# Thread: Simple Big-O identity

1. ## Simple Big-O identity

Hello,
the problem is to prove basic Big-O identity:
$\displaystyle (1+O(1))^n=2^{O(n)}$

I tried following combinatorial identity, but I didn't know how to continue after using it once:
$\displaystyle (1+x)^n=\displaystyle\sum\limits_{j=0}^n \binom {n} {j}x^j$

Maybe combining with this would yield some results:
$\displaystyle \displaystyle\binom {n} {0}+\binom {n} {1}+\binom {n} {2}+...+\binom {n} {n}=2^n$

Also this theorem might be useful:
$\displaystyle O(f(n)+O(g(n)))=O(f(n)+g(n))=O(max\{{f(n),g(n)\})$

Any help is appreciated.

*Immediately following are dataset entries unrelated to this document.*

Computed values

formula; space group; theory; ΔH_f [eV per atom]; experiment
SnS2; Fd-3m; r2SCAN; -0.50; SnS2 (P-3m1): formation enthalpy = -154 kJ/mol (298 K)
Sn2Si4C5Ge; Cm; r2SCAN; 0.36; -
B4N3P; R-3m; r2SCAN+D3(BJ); -0.84; -
CaRuO3; I4/mcm; PBEsol; -1.89; -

Task: estimate the a learned potential, quasi-harmonic to first order, on a structure that the potential relaxed and DFT didn't result for Y₅AsSe₄ [No. 71].
Answer: αc (300 K, MLIP) 11.2 ppm/K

First-principles data

| formula | symmetry | functional | heat of formation [eV per atom] |
|---|---|---|---|
| In2PdLa2 | C2/m | PET-OMat-S (machine-learned potential) | -0.62 |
Crystal; Space group; Case; Functional; Result; experimental value
Cu2O3Sr; Cmmm, no. 65; -3% equibiaxial strain in (001); SevenNet-l3i5 (machine-learned potential); average volume per atom 13.1 Å^3/atom; -
β-AuTi3; -; +2% equibiaxial strain in (001); DFT-r2SCAN; average volume per atom 16.9 Å^3/atom; unstrained AuTi3 (Pm-3n): volume = 16.54 Å³/atom (diffraction)
wurtzite GaN; P63mc; -; DFT-PBE; "single-crystal elastic constant C33 345.8 GPa; single-crystal elastic constant C44 88.79 GPa; polycrystalline Poisson's ratio ν (Hill average) 0.250; estimated Vickers hardness (empirical correlation) 15.48 GPa; longitudinal sound speed in the polycrystalline material 7.254 km s⁻¹; vt (polycrystal) 4.190 km s⁻¹"; C33 = 398 GPa (wurtzite), C44 = 105 GPa (298 K), Poisson's ratio = 0.183 (298 K), microindentation hardness = 10.2 GPa (wurtzite), longitudinal speed of sound = 7.8 km/s (from the single-crystal elastic constants), transverse speed of sound = 4.44 km/s (from the single-crystal elastic constants)
AlLa2O6Sc; I4/m, no. 87; (001) plane strained biaxially by +1.6%, remaining dimensions unchanged; DFT-r2SCAN; "E_strain 6.977 meV per atom; mean in-plane normal stress in the tension-positive convention 5.991 GPa"; -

Simulation summary

Na3CuI4 (P-43m) by MACE-MPA-0 (machine-learned potential) => bulk modulus K 16 GPa
Pd (Fm-3m) by optB88-vdW => bulk modulus K 175 GPa; vs expt.: bulk modulus 193.06 GPa (cubic, 298 K)
CdHgTe2 (P-4m2), at 2 GPa by PBEsol => lattice parameter a 4.540 angstrom, lattice parameter c 6.399 angstrom, volumetric mass density 7.155 g/cc, mean nearest-neighbor separation 2.774 angstrom, min. Hg–1NN distance 2.782 angstrom, maximum first-shell bond length around mercury 2.782 angstrom
face-centered cubic Nb by PBE => average volume per atom 18.7 Å3/atom; vs expt.: Nb (Im-3m): volume 17.98 Å³/atom (diffraction)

Calculated properties

1. RbGaBr$_6$ [P1, #1], Te on the Br site (Te$_\text{Br}$) (site 3 of 6), 1 in 18: r²SCAN cell spin magnetic moment 1 Bohr magnetons, maximum site-projected spin moment 0.473 Bohr magnetons
2. LaMn$_2$Al$_2$C [P4/mmm, #123], neutral La-site vacancy (V$_\text{La}$), 24-atom cell: HSE (remark: doubtful) cell spin magnetic moment 21.34 Bohr magnetons
3. cubic NaO$_3$Cl, Sr on the Na site (Sr$_\text{Na}$), 1 in 8: r²SCAN cell spin magnetic moment 1 Bohr magnetons, maximum site-projected spin moment 0.076 Bohr magnetons
4. TiMnCoSn [F-43m], neutral Mn-on-Co antisite, 32-atom cell: r²SCAN (remark: doubtful: the moment doesn't fit the electron count, so bands are partly filled on this k-mesh) cell spin magnetic moment 26.17 Bohr magnetons, maximum site-projected spin moment 3.309 Bohr magnetons
5. Al$_4$NP$_2$As [Pmm2, #25], neutral P-site vacancy (V$_\text{P}$) (site 2 of 2), 32-atom cell: vdW-DF cell spin magnetic moment 1 Bohr magnetons, maximum site-projected spin moment 0.148 Bohr magnetons
6. scheelite hafnium germanate, Ru on the Hf site (Ru$_\text{Hf}$), 12.5% Ru: r²SCAN cell spin magnetic moment 2 Bohr magnetons
7. Ag$_2$SiS$_3$ [P2$_1$/c, #14], Sb on the S site (Sb$_\text{S}$) (site 3 of 3), 1 in 12: GGA-PBEsol (remark: doubtful: the moment doesn't fit the electron count, so bands are partly filled on this k-mesh) cell spin magnetic moment 0.889 Bohr magnetons, maximum site-projected spin moment 0.132 Bohr magnetons
8. Ca$_2$BiTaO$_6$ [R-3, #148], Zr on the Bi site (Zr$_\text{Bi}$), 1 in 4: r²SCAN (remark: doubtful: the moment doesn't fit the electron count, so bands are partly filled on this k-mesh) cell spin magnetic moment 0.852 Bohr magnetons, maximum site-projected spin moment 0.045 Bohr magnetons
9. Ba$_2$ScSbO$_6$ [Fm-3m, #225], P on the O site (P$_\text{O}$), 1 in 24: RS-DDH cell spin magnetic moment 1 Bohr magnetons, maximum site-projected spin moment 0.442 Bohr magnetons
10. NaRhSe$_2$ [R-3m, #166], neutral Rh-on-Na antisite defect (Rh$_\text{Na}$), 28-atom cell: PBEsol+SOC cell spin magnetic moment 1.98 Bohr magnetons, maximum site-projected spin moment 1.076 Bohr magnetons, largest single-atom μ$_{orb}$ (magnitude) 0.258 Bohr magnetons
11. Co3Ni5Cu2 [P3m1], Al substituting for Ni (site 5 of 5), 20% Al: DFT-LDA (remark: doubtful) cell spin magnetic moment 6.779 Bohr magnetons
12. Ca$_2$Mn$_2$O$_2$SSe [P1, #1], Fe on the Mn site (Fe$_\text{Mn}$) (9-fold site), 1 in 8: r²SCAN cell spin magnetic moment 1 Bohr magnetons, maximum site-projected spin moment 3.952 Bohr magnetons
13. H$_3$OBr [R3m, #160], N on the O site (N$_\text{O}$), 1 in 9: rVV10 cell spin magnetic moment 1 Bohr magnetons
14. ReSSe [I-4m2, #119], N on the S site (N$_\text{S}$), 1 in 8: HSE (remark: doubtful) cell spin magnetic moment 0.000 Bohr magnetons, maximum site-projected spin moment 0.000 Bohr magnetons
15. trirutile MgBi$_2$O$_6$, Sc on the Bi site (Sc$_\text{Bi}$), 1 in 8: DFT-LDA cell spin magnetic moment 0.000 Bohr magnetons, maximum site-projected spin moment 0.000 Bohr magnetons
16. K2B2ZrO6 [R-3m], Sr substituting for K, 1 in 8: GGA-PBEsol (remark: doubtful) cell spin magnetic moment 0.109 Bohr magnetons, maximum site-projected spin moment 0.025 Bohr magnetons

Thank you!

2. Originally Posted by Greg98
Hello,
the problem is to prove basic Big-O identity:
$\displaystyle (1+O(1))^n=2^{O(n)}$

I tried following combinatorial identity, but I didn't know how to continue after using it once:
$\displaystyle (1+x)^n=\displaystyle\sum\limits_{j=0}^n \binom {n} {j}x^j$

Maybe combining with this would yield some results:
$\displaystyle \displaystyle\binom {n} {0}+\binom {n} {1}+\binom {n} {2}+...+\binom {n} {n}=2^n$

Also this theorem might be useful:
$\displaystyle O(f(n)+O(g(n)))=O(f(n)+g(n))=O(max\{{f(n),g(n)\})$

Any help is appreciated. Thank you!
Does:

$\displaystyle 2^{n\rm{lg}(1+O(1))}=2^{O(n)}$

help?

Alternativly apply the definition of $\displaystyle f(n)=O(1)$ to the left hand side and proceed to simplify and manipulate.

CB